Dr. Fulco has curated numerous special exhibitions at the WCMFA, including The Blues & the Abstract Truth: Voices of African American Art (2019) and the new permanent installation American Narratives: 1700-1920 (2018–19). In 2019, he gave lectures at the Frick Collection, New York, and at the University of Edinburgh (UK). Dr. Fulco’s newest exhibition project is Joshua Johnson: Portraitist of Early American Baltimore (2021). In addition, he has two forthcoming edited volume essays that will be published by Brill Publishers in Leiden, The Netherlands.

Philippe Halbert is a  graduate of the College of William and Mary and the Winterthur Program in American Material Culture at the University of Delaware. Halbert is a PhD candidate in Yale's history of art department. He studies cultural exchange between Europe and the Americas before 1800. His in-progress dissertation explores the art and performative dimensions of creole identity and self-fashioning in the French Atlantic world.

MODERATOR 

Savona Bailey-McClain is Executive Director/Chief Curator of the West Harlem Art Fund, which has organized high-profile public arts exhibits throughout New York City for the past 20+ years, including Times Square, DUMBO, Soho, Governors Island and Harlem. Her public art installations encompass sculpture, drawings, performance, sound, and mixed media, and have been covered extensively by the New York Times, Art Daily, Artnet, Los Angeles Times and Huffington Post, among many others. She is host/ producer of “State of the Arts NYC,” a weekly radio program on iTunes, Radio Public, Youtube, Mixcloud and other audio platforms. She is a member of ArtTable, Governors Island Advisory Council and NYC Sacred Places Advisory Board.
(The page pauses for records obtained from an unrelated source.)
La4In2O (I4/mmm), (112) surface
functional: ML-r²SCAN
surface energy γ: 0.81 J/m2

(010)-oriented BiGaBr6 surface (Cm)
functional: ML-r2SCAN+rVV10
surface energy γ: 0.14 J/m2

Th3Mn3Be2V4S9O12 (P-1), at 300 K
functional: ML-r2SCAN+U
isotopically pure lattice thermal conductivity: 2.51 W/mK

ZnCdSe (Zn fraction 0.25)/Cd0.1875Mg0.8125S0.4375Se0.5625 interface on Zn0.125Cd0.875Se(001)
functional: ML-HSE06 + spin-orbit coupling
remark: this method failed a lab check
ΔEc (second layer relative to the first layer): 0.90 eV

CaMg4Te5 (P63/mmc)
functional: ML-r2SCAN+rVV10
hole mass: 0.67 m_e

InGaCrF6 (C2)
functional: ML-r2SCAN+U
hole mass: 27.6 m_e

Ag5O2(PO4)2 (P-1), interstitial O
functional: ML-DD-RSH-CAM
remark: further charges may be stable
E(0/+) - E_VBM: 1.04 eV

Tl2ScSbTe4 (Pm)
functional: ML-r2SCAN+rVV10
E_form: -0.65 eV per atom

LaRhAgSn (P-3m1)
functional: ML-r²SCAN
bulk modulus: 83 GPa

Pnnm FeAs2(101)/F-43m GaN(110) interface
functional: ML-r2SCAN+rVV10
remark: this method failed a lab check
work per unit area to separate the interface into two free surfaces: 1.84 J/m2

melt-quenched amorphous (Hf0.89Te0.11)O2
functional: ML-r²SCAN
remark: a learned potential made the glass
εs: 18.8

Ba2BiInS5 (Cmc21), substitutional Mo impurity at the In site
functional: ML-r2SCAN+rVV10 with HSE06 band edges
remark: further charges may be stable
E(-/0) - E_VBM: 1.95 eV

Be2Mg2ZnTe5 (I-4m2), Mg and Zn on each other's sites, charge: 0
functional: ML-r2SCAN+rVV10
energy cost of swapping two nearby atoms: -0.14 eV

Sm10Mo3SeCl6O20 (R-3m)
functional: ML-HSE
optical dielectric constant: 4.23

(10-1)-oriented As15Te2O16Br15 surface (P1)
functional: ML-r2SCAN+rVV10
surface energy γ: 0.18 J/m2

Sr3AlAs3 (Pnma)
functional: ML-HSE
estimated energy band gap: 1.33 eV

Be(0001) coating on Si3N4(10−10) (β-silicon nitride structure)
functional: ML-r2SCAN+rVV10 with HSE06 band edges
n-type barrier height: 3.36 eV

YGe2 (Cmcm)
functional: ML-r²SCAN
average linear thermal expansivity at T = 300 K: 14.5 10⁻⁶/K

Ba10Cu3Ag2Pd15 (P21/m)
functional: ML-r²SCAN
plasma frequency ωp: 2.18 eV

Sr6La7 (R-3m)
functional: ML-r²SCAN
G-modulus: 10.6 GPa

(102)-oriented SbOCl surface (P21), from the bulk band edges
functional: ML-r2SCAN+rVV10
E_vac − E_VBM: 6.59 eV

Ni(111)/ML SnS
functional: ML-r2SCAN+rVV10 with HSE06 band edges
remark: this method failed a lab check
n-type barrier height: 0.77 eV

BeZn2N2 (P-3m1), interstitial Zn
functional: ML-DD-RSH-CAM
remark: further charges may be stable
E(0/+) - E_VBM: 1.81 eV

Hg3GeO2F6 (P-3m1)
functional: ML-r2SCAN+rVV10
hole mass: 3.6 m_e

ABOUT MASTER DRAWINGS NEW YORK

Masters Drawings New York (MDNY) is the pre-eminent event for the celebration and exhibition of Old Masters through contemporary drawings, paintings and sculptures in the United States. Dealers from the United States and Europe showcase the highest quality works of art in galleries along Madison Avenue on the Upper East Side of Manhattan. Scheduled for the last week of January, the event coincides with the major Old Master auctions and scholarly events focused on drawings. It is a week dedicated to historic art, where collectors, scholars, museum curators and dealers travel to New York from around the world to view artwork and participate in the events around the city.